▶ _WORK REQUEST_
Using the entries below, write out the line with "Ce2Cu2O2TeS, Imma, -, SOGGA, -, 0.25", the line with "DFT-r2SCAN, -, 0.03", and every line in between, exactly as each is written.

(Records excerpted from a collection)
BEGIN

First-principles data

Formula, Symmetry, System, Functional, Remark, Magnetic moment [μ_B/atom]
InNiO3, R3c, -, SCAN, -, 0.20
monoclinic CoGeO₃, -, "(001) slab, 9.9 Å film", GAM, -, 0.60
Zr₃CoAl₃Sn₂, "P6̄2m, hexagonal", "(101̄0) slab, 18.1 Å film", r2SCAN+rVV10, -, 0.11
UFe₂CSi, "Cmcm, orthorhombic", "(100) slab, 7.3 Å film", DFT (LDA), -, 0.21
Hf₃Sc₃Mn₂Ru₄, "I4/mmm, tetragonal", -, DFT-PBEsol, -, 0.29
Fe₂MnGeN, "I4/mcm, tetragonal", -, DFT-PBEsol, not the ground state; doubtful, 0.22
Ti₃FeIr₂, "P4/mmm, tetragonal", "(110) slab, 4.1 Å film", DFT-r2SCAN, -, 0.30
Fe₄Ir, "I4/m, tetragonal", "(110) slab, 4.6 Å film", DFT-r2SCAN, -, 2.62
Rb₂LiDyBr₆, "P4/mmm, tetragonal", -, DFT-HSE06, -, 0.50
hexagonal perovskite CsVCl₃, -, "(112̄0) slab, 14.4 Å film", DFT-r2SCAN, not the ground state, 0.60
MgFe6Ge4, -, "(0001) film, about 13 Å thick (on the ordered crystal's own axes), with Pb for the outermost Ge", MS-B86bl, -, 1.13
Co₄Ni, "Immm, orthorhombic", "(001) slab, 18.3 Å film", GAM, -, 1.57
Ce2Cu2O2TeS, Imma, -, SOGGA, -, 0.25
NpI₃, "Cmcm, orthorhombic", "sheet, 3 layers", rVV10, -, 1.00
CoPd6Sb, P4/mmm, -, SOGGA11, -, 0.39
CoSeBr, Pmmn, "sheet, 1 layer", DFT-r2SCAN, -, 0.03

END
BEGIN

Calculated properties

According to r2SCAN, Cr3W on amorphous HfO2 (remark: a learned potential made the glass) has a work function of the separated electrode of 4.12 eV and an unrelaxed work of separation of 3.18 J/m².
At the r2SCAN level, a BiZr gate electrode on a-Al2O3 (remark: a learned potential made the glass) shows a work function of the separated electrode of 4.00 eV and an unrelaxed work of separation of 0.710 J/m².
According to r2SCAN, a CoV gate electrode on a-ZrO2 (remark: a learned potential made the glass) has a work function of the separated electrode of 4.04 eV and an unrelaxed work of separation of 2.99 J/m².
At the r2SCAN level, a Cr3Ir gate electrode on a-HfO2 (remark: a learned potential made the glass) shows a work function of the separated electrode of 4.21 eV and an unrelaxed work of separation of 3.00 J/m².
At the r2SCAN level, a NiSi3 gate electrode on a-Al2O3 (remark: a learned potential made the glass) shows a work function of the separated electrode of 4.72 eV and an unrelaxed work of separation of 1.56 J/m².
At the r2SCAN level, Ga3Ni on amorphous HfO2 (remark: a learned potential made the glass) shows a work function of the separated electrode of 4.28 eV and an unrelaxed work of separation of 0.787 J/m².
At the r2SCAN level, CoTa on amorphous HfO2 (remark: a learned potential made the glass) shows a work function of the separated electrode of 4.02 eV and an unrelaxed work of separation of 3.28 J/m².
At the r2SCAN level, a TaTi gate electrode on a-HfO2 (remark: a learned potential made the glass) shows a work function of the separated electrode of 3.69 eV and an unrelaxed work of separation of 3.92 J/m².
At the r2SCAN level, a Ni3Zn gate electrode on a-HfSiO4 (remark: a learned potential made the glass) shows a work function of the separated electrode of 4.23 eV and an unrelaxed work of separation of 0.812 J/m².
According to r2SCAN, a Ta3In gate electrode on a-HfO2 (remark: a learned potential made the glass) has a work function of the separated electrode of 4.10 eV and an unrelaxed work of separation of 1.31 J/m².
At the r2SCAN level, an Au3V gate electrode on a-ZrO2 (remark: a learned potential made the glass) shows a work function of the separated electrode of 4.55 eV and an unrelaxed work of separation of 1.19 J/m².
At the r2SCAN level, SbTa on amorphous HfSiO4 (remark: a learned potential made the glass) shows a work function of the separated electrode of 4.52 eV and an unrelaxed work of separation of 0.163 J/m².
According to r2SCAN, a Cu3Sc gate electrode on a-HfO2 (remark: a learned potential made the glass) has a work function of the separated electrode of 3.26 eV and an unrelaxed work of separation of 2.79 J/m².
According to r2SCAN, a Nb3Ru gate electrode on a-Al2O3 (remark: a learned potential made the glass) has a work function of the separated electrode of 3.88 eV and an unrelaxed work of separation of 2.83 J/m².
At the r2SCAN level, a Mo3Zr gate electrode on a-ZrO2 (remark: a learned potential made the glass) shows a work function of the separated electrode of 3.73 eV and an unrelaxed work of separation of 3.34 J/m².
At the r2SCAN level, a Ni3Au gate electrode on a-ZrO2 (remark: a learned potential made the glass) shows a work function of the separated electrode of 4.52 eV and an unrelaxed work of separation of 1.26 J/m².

END
BEGIN

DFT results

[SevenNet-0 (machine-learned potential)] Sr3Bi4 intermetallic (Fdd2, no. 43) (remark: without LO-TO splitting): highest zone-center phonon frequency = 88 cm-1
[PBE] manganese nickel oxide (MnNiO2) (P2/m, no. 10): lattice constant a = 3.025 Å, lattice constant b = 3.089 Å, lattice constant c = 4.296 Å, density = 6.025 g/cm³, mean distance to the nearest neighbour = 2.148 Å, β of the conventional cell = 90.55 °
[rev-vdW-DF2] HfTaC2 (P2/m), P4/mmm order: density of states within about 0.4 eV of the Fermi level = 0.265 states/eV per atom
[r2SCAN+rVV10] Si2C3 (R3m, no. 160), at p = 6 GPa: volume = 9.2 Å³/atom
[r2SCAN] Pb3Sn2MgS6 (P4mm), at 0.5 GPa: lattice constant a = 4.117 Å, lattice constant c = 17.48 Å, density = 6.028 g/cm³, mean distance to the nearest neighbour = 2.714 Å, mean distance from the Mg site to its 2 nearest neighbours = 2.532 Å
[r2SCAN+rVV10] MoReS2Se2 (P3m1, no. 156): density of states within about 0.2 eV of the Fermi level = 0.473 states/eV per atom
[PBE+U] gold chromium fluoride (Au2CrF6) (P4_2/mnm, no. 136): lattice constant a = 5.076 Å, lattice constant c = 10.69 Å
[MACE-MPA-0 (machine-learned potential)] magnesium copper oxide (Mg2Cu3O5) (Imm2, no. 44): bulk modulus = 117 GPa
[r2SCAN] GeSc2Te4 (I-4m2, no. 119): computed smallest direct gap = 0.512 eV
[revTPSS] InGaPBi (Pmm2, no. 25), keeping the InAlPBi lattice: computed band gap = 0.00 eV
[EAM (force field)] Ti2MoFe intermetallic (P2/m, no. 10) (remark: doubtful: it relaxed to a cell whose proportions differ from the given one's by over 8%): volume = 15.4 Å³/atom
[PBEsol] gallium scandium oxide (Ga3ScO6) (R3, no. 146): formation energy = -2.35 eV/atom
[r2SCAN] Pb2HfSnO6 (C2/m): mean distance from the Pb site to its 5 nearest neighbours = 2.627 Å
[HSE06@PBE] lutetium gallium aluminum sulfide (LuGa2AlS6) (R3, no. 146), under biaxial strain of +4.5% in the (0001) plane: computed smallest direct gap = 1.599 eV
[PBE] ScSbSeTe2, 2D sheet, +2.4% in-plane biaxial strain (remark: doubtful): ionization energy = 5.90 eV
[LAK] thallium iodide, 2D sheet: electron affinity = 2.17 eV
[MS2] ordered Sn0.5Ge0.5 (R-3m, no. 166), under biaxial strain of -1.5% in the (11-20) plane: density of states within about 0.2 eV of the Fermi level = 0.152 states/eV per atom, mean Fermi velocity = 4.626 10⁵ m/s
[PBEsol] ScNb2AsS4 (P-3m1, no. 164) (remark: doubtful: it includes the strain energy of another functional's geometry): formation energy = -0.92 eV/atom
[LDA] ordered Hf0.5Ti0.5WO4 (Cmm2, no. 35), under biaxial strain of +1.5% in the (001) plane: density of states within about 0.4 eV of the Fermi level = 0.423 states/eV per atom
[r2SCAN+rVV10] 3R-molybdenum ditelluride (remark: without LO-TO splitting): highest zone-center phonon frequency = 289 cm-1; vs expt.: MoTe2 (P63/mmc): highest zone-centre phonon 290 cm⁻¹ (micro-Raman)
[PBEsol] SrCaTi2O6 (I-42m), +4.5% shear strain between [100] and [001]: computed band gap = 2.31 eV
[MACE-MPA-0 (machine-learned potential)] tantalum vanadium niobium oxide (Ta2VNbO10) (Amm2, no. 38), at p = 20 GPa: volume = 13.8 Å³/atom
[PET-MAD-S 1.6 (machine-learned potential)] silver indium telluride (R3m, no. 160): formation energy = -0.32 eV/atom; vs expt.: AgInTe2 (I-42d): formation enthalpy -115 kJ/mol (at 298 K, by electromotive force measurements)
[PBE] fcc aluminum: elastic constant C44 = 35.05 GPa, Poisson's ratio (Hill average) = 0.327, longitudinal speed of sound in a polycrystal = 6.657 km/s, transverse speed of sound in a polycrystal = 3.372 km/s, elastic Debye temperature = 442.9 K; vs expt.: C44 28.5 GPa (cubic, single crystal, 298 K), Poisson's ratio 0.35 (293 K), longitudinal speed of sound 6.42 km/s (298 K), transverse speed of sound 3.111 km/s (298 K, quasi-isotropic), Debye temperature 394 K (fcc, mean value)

END

▶ _SOLUTION_
Ce2Cu2O2TeS, Imma, -, SOGGA, -, 0.25
NpI₃, "Cmcm, orthorhombic", "sheet, 3 layers", rVV10, -, 1.00
CoPd6Sb, P4/mmm, -, SOGGA11, -, 0.39
CoSeBr, Pmmn, "sheet, 1 layer", DFT-r2SCAN, -, 0.03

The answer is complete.